Appendix A
Overview of NHTSA Methodology

Nan Humphrey
TRB Staff

In this appendix, an overview is provided of the data sources and methodology used by NHTSA staff in their most recent series of studies on the relationships between average vehicle weight, size, and safety. There are six studies in all--one lengthy analysis investigating the relationship between vehicle weight and fatality risk, four analyses investigating vehicle weight effects on moderate to serious injuries, and one analysis investigating effects on less serious injuries--plus a summary presenting the agency's principal findings.

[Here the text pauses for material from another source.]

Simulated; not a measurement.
{"formula": "Y4RhTe2S", "space_group": "P2/m", "property": "relaxed structure and formation energy", "method": {"name": "r²SCAN+rVV10", "program": "dft"}, "notes": ["A learned potential took the relaxation's first steps, and DFT finished it. No distortion of lower symmetry was looked for, except any that an order of spins or orbitals brings, so the crystal may be unstable against one.", "The values with spin–orbit coupling rest on a further run, with no atom moved. All the others leave it out.", "The hull is built from a list of measured and predicted phases of these elements, in the same method. Most of those were relaxed by a learned potential and then loosely by DFT, which in a few left the potential's cell as it was.", "In our tests the cohesive energies of 22 transition metals missed by 0.4 eV per atom on average, and a compound carries its elements' errors in proportion.", "The states at the Fermi level are averaged over about 0.1 eV.", "A label such as Y1 counts that element's sites, in the structure's order.", "Our list of phases has no other structure of this formula, so none was compared."], "values": {"formation_energy_eV_per_atom": -1.555, "energy_above_hull_meV_per_atom": 54, "cohesive_energy_eV_per_atom": 5.47, "band_gap_eV": 0.0, "states_at_fermi_level_per_eV_per_atom": 0.56, "unenhanced_sommerfeld_coefficient_mJ_per_K2_per_mol_of_atoms": 1.31, "density_g_per_cm3": 5.99, "volume_Å3_per_atom": 25.84, "magnetic_order": "none", "formation_energy_with_spin_orbit_eV_per_atom": -1.55, "band_gap_with_spin_orbit_eV": 0.0, "states_at_fermi_level_with_spin_orbit_per_eV_per_atom": 0.55, "dimensions_of_bonding": 3, "is_polar": false, "nearest_neighbours_Å": {"Y–Rh": 2.74, "Y–S": 2.81, "Y–Te": 3.09}, "neighbours": {"Y1": "1 Rh at 2.81 Å, 2 S at 2.81 Å and 3 Te (2 at 3.09 and 1 at 3.16 Å)", "Y2": "2 Rh at 2.74 Å, 1 S at 2.87 Å, 3 Te (1 at 3.11 and 2 at 3.17 Å) and 1 Y at 3.67 Å", "Rh": "6 Y (4 at 2.74 and 2 at 2.81 Å) [octahedron, angles 84 to 96°]", "Te1": "6 Y (4 at 3.09 and 2 at 3.11 Å)", "Te2": "6 Y (2 at 3.16 and 4 at 3.17 Å)", "S": "6 Y (4 at 2.81 and 2 at 2.87 Å)"}, "lowest_mixture_of_other_formulas": [{"formula": "Y2TeS", "space_group": "P6_3/mmc", "share_of_atoms": 0.5, "formation_energy_eV_per_atom": -1.982, "structure_is_by_analogy": true}, {"formula": "Y6RhTe5", "space_group": "C2/m", "share_of_atoms": 0.3, "formation_energy_eV_per_atom": -1.486, "structure_is_by_analogy": true}, {"formula": "YRh", "space_group": "Pm-3m", "share_of_atoms": 0.2, "formation_energy_eV_per_atom": -0.863, "structure_is_from": "the Materials Project"}], "energy_above_that_mixture_meV_per_atom": 54}, "structure": {"cell": {"a": 7.249, "b": 4.071, "c": 7.402, "beta": 108.87}, "sites": [["Y", "2m", 0.2581, 0, 0.7866], ["Y", "2n", 0.2246, 0.5, 0.2055], ["Rh", "1a", 0, 0, 0], ["Te", "1f", 0, 0.5, 0.5], ["Te", "1g", 0.5, 0, 0.5], ["S", "1e", 0.5, 0.5, 0]], "relaxed_in": "r²SCAN+rVV10", "before_relaxation": {"source": "a calculated one from the Alexandria database", "space_group": "P2/m", "cell": {"a": 7.3, "b": 4.094, "c": 7.435, "beta": 108.46}, "sites": [["Y", "2m", 0.2593, 0, 0.7883], ["Y", "2n", 0.2279, 0.5, 0.2066], ["Rh", "1a", 0, 0, 0], ["Te", "1f", 0, 0.5, 0.5], ["Te", "1g", 0.5, 0, 0.5], ["S", "1e", 0.5, 0.5, 0]]}}, "notes_on_the_results": {"notes": ["Through its 3 Te and 2 S, Y1 shares edges with 8 Y, and corners with 9 Y (Y–S/Te–Y 82 to 180°). Through its 3 Te and 1 S, Y2 shares edges with 5 Y, and corners with 10 Y (Y–S/Te–Y 80 to 180°). That count leaves out Rh.", "The formation energy is relative to hcp Y (ferromagnetic in r²SCAN+rVV10, unlike the real metal; the moments lower that metal by about 40 meV per Y atom), fcc Rh, trigonal Te and orthorhombic S₈.", "No lower state came from starting with parallel or opposed spins."], "on_the_method": {"known_error": "On compounds with a large volume per atom in our tests, it missed measured formation enthalpies by 0.06 eV per atom and volumes by 1.7% on average. Its competing phases and elements may have used any of our builds. Put on one zero, their energies agreed within 0.13 meV per atom in nine of ten, but about one magnetic run in fifty ended in another state."}}, "run_times": {"relaxation_and_ground_state": ["The learned potential PET-MAD, first guess at the structure, which DFT may not use (8 atoms): 13 s on 4 vCPUs (AMD EPYC).", "r²SCAN+rVV10 single point, 3 runs (8 atoms): from 10 s (144 k-points, light settings) to 19 s (48 k-points, spin-polarised) on 4 vCPUs (AMD EPYC), summing to 43 s.", "r²SCAN+rVV10 single point, 9 runs: from 7 s (8 atoms, 144 k-points, spin-polarised, light settings) to 24 s (16 atoms, 80 k-points, spin-polarised, light settings) on 16 vCPUs (AMD EPYC), summing to 1.8 min.", "r²SCAN+rVV10 relaxation (8 atoms, 200 k-points, 6 steps): 15 s on 16 vCPUs (AMD EPYC).", "r²SCAN+rVV10 single point with band energies (8 atoms, 240 k-points, bands at 324 k-points): 11 s on 16 vCPUs (AMD EPYC).", "r²SCAN+rVV10 single point with density of states (8 atoms, 96 k-points, 768-point k-mesh for the density of states): 11 s on 16 vCPUs (AMD EPYC).", "r²SCAN+rVV10+SOC single point with density of states (8 atoms, 96 k-points, 768-point k-mesh for the density of states): 30 s on 16 vCPUs (AMD EPYC).", "Together these used 50 vCPU-minutes."]}}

Although the studies use different data sources and methodologies, they make the following common assumptions:


The Kahane analysis is the most comprehensive and complex of the studies. It draws on the Fatal Accident Reporting System (FARS) database--a census of fatalities in highway crashes in the United States--and on the R.L. Polk National Vehicle Population Profile for vehicle registration data. It also uses data from 11 state accident files to derive information on many of the independent variables, such as driver age and gender, that are not available at the vehicle level from the Polk data.

The objective of the analysis is to estimate the relationship between vehicle curb weight and fatality risk per some measure of exposure for model year 1985-1993 passenger cars and lights trucks based on their crash experience in the U.S. from 1989 through 1993 (Table A-1). Exposure data are problematic however. Data on miles traveled by vehicle make and model are not available. Data on vehicle registrations are available, but do not provide information about key control variables, such as the age and gender of drivers. Hence several analysis strategies were attempted.

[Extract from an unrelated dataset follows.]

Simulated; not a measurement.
{"formula": "SrCuTeF", "space_group": "P4/nmm", "property": "point defect", "of": {"defect": "Sr on Cu's site"}, "method": {"name": "DD-RSH-CAM supercell at one k-point, with the atoms held where r²SCAN left them after a search in PBEsol, and corrected for its size", "program": "VASP 6.6.1, with our DFT code for the band gap and the permittivities, and pydefect 0.10.1 for the correction", "known_error": "This sort of defect wasn't checked systematically, but donors' levels deeper than 0.1 eV were 0.4 eV from measured ones on average, and anion vacancies' 0.2 eV."}, "notes": ["Charges from +1 to −3 were calculated, in a supercell of 48 atoms whose images lie 9.5 Å apart. There, at one mean-value k-point, away from Γ, VASP relaxed 21 defect structures with PBEsol, and then, with r²SCAN, the best at each charge that the defect held. A relaxation stops, often at its first step in the second functional, once it is predicted to gain under 4 meV more in the first or 8 meV in the second, and that gain is counted. One that runs out of steps may have up to 50 meV left. The size correction (after Kumagai and Oba) uses a static permittivity of 12.1 to 13.1 by axis.", "VASP then ran DD-RSH-CAM on four of the defect's structures and on the perfect cell, with the atoms held. Those are the states that were stable in r²SCAN or might become so, and the hybrid hasn't tested any other charge. The valence-band top is the perfect cell's highest level, moved by r²SCAN's step from its k-point to the true top, and the gap of 3.2 eV is DD-RSH-CAM's by our DFT code. These values leave out spin–orbit coupling, which narrows the ground state's gap by 0.15 eV. DD-RSH-CAM's share of exact exchange falls from 100% at short range to 17% at long range, which is the inverse of the crystal's electronic permittivity, and is half way between at 0.4 Å. In our tests DD-RSH-CAM gives Cu₂O its measured gap, but makes those of CuCl, CuBr and CuI 0.5 to 0.8 eV too wide.", "This Sr has its usual valence at a charge of +1, so at −1 and −3 the last electrons may be trapped on the host's atoms beside it. Only the nearest neighbours are listed, so longer bonds may be left out.", "The remaining notes are on the crystal's structure and ground state.", "r²SCAN puts Cu's and Ag's filled d levels too high, so such a compound's gap is typically 0.6 to 1.1 eV too narrow, and can close.", "With spin–orbit coupling a gap in r²SCAN is usually too narrow, so it needn't be nearer the real one than the gap without."], "caution": "Some of these results are doubtful; see the notes after them.", "values": {"host_band_gap_eV": 3.24, "stable_charges": null, "transition_levels": [{"charges": "+1/-1", "above_valence_band_eV": null, "below_conduction_band_eV": null}, {"charges": "-1/-3", "above_valence_band_eV": null, "below_conduction_band_eV": null}]}, "structure": {"origin_choice": 2, "cell": {"a": 4.24, "c": 9.206}, "sites": [["Sr", "2c", 0.25, 0.25, 0.3542], ["Cu", "2a", 0.75, 0.25, 0], ["Te", "2c", 0.25, 0.25, 0.8262], ["F", "2b", 0.75, 0.25, 0.5]], "relaxed_in": "r²SCAN", "starting_structure": "a calculated one from the Materials Project"}, "ground_state": {"method": "r²SCAN", "program": "our DFT code", "energy_above_hull_meV_per_atom": 11, "magnetic_order": "none"}, "notes_on_the_results": {"notes": ["As the Fermi level rises through the gap, the defect's charge seems to go from +1 to −1, then −3. (+1/−1) isn't settled: at a charge of 0, the search for a trapped electron found only one that has at most a quarter of its orbital on any one atom, and whose depth this method can't give. Such a carrier can still be a small polaron that one atom shares with its neighbours. By r²SCAN or r²SCAN+rVV10, with the self-interaction taken out, most that we examined had over two thirds of their orbital on seven atoms. Whatever that state's energy, the charges +1 and −1 cross 2.38 eV above the valence-band top and 0.86 eV below the conduction-band bottom, so the donor level is at least that deep. The charge of −1 may not be stable at all, since the state at a charge of 0 may lie lower. (−1/−3) isn't settled, and came out 3.07 eV above the valence-band top and 0.17 eV below the conduction-band bottom. It takes more than one electron at once, but there the charge −2 lies 0.04 eV higher, so near that a negative U isn't shown.", "Counting from the valence-band top, the study from r²SCAN's energies, in HSE06's gap of 2.5 eV, has (+1/−1) unsettled at 1.86 eV; (−1/−2) at 2.36 eV; (−2/−3) at 2.42 eV. That puts (−1/−2) 0.19 eV and (−2/−3) 0.12 eV below HSE06's conduction-band bottom. Not all of that study's levels are settled.", "At a charge of +1, it has 4 Te at 2.89 to 3.07 Å and 4 Cu at 3.34 to 3.49 Å, where Cu had 4 Te at 2.66 Å and 4 Cu at 3.00 Å, and lies 0.5 Å off the site, and 2 Cu atoms have moved 0.9 Å away from the defect's site. At a charge of −1, it has 5 Cu at 2.87 to 3.34 Å, 4 Te at 2.98 to 3.03 Å and 3 Sr at 3.84 to 3.93 Å, where Cu had 4 Te at 2.66 Å, 4 Cu at 3.00 Å and 3 Sr at 3.89 Å, and lies 0.3 Å off the site, and one Cu atom has moved 1.2 Å towards the defect's site. At a charge of −3, it has 6 Cu at 2.91 to 3.36 Å, 4 Te at 3.02 to 3.10 Å and 2 Sr at 3.80 to 3.91 Å, where Cu had 4 Te at 2.66 Å, 4 Cu at 3.00 Å and 2 Sr at 3.89 Å, and 2 Cu atoms have moved 1.3 Å towards the defect's site.", "That near the conduction-band bottom, and at so high a charge, (−1/−3) may not lie in the gap at all, given the error of the correction for the cell's size."]}, "run_times": {"this_property": ["Our DFT code, r²SCAN DFPT permittivity and Born charges with their ground state (8 atoms, 100 k-points, further k-points of its own for the field's response): 52 s on 4 vCPUs (AMD EPYC).", "Our DFT code, RPA@r²SCAN dielectric matrix at one q-point with its ground state (8 atoms, 4 k-points, 690 empty bands, 150 eV screening cutoff): 11 s on 16 vCPUs (AMD EPYC).", "Our DFT code, DD-RSH-CAM single point (8 atoms, 64 k-points): 23 s on 16 vCPUs (AMD EPYC).", "Our DFT code, r²SCAN single point (8 atoms, 64 k-points): 6 s on 4 vCPUs (AMD EPYC).", "Our DFT code, HSE06 single point (8 atoms, 64 k-points): 17 s on 16 vCPUs (AMD EPYC).", "Our DFT code, r²SCAN single point with band energies (8 atoms, 128 k-points, bands at 4 k-points): 9 s on 4 vCPUs (AMD EPYC).", "Our DFT code, r²SCAN DFPT Γ-point phonons, permittivity and Born charges with their ground state (8 atoms, 100 k-points, further k-points of its own for the field's response): 28 s on 16 vCPUs (AMD EPYC).", "pydefect, finite-size charge corrections, 35 runs: 2 to 5 s each on 4 vCPUs (AMD EPYC), summing to 1.7 min.", "Its runs, timed or not, include those on the perfect crystal, and the semilocal search for the defect's structures."]}}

Two approaches use the state accident data (described above) and an induced-exposure method to estimate fatality risk. Induced exposure refers to an indirect method of estimating exposure when direct methods, such as vehicle miles traveled or vehicle years, are unavailable at the level of desired detail. There are many ways of defining induced-exposure crashes. In this report, induced-exposure crashes, which are reported on state accident files, record involvements in multiple vehicle crashes where one vehicle was standing still--waiting for traffic to clear or a green light--and got hit by a second vehicle1. The hit vehicle in the crash, the driver of which is not culpable, is said to be a surrogate for exposure, because it measures how often a vehicle "is there" where it can be hit by other vehicles (Kahane, p.22).

The first of the two analysis approaches attempts to estimate the percentage change in fatality risk per 100 induced-exposure crashes using logistic regression and accident data from 11 states. The second approach attempts to estimate the percentage change in induced-exposure crashes per 1000 vehicle registration years, a more commonly accepted exposure measure, employing a 2-step aggregate linear regression (explained subsequently) and using state accident and Polk registration data. The purpose of the second analysis is to estimate whether and to what extent size-related bias in fatality rates could have been introduced by using the indirect, induced-exposure measure2.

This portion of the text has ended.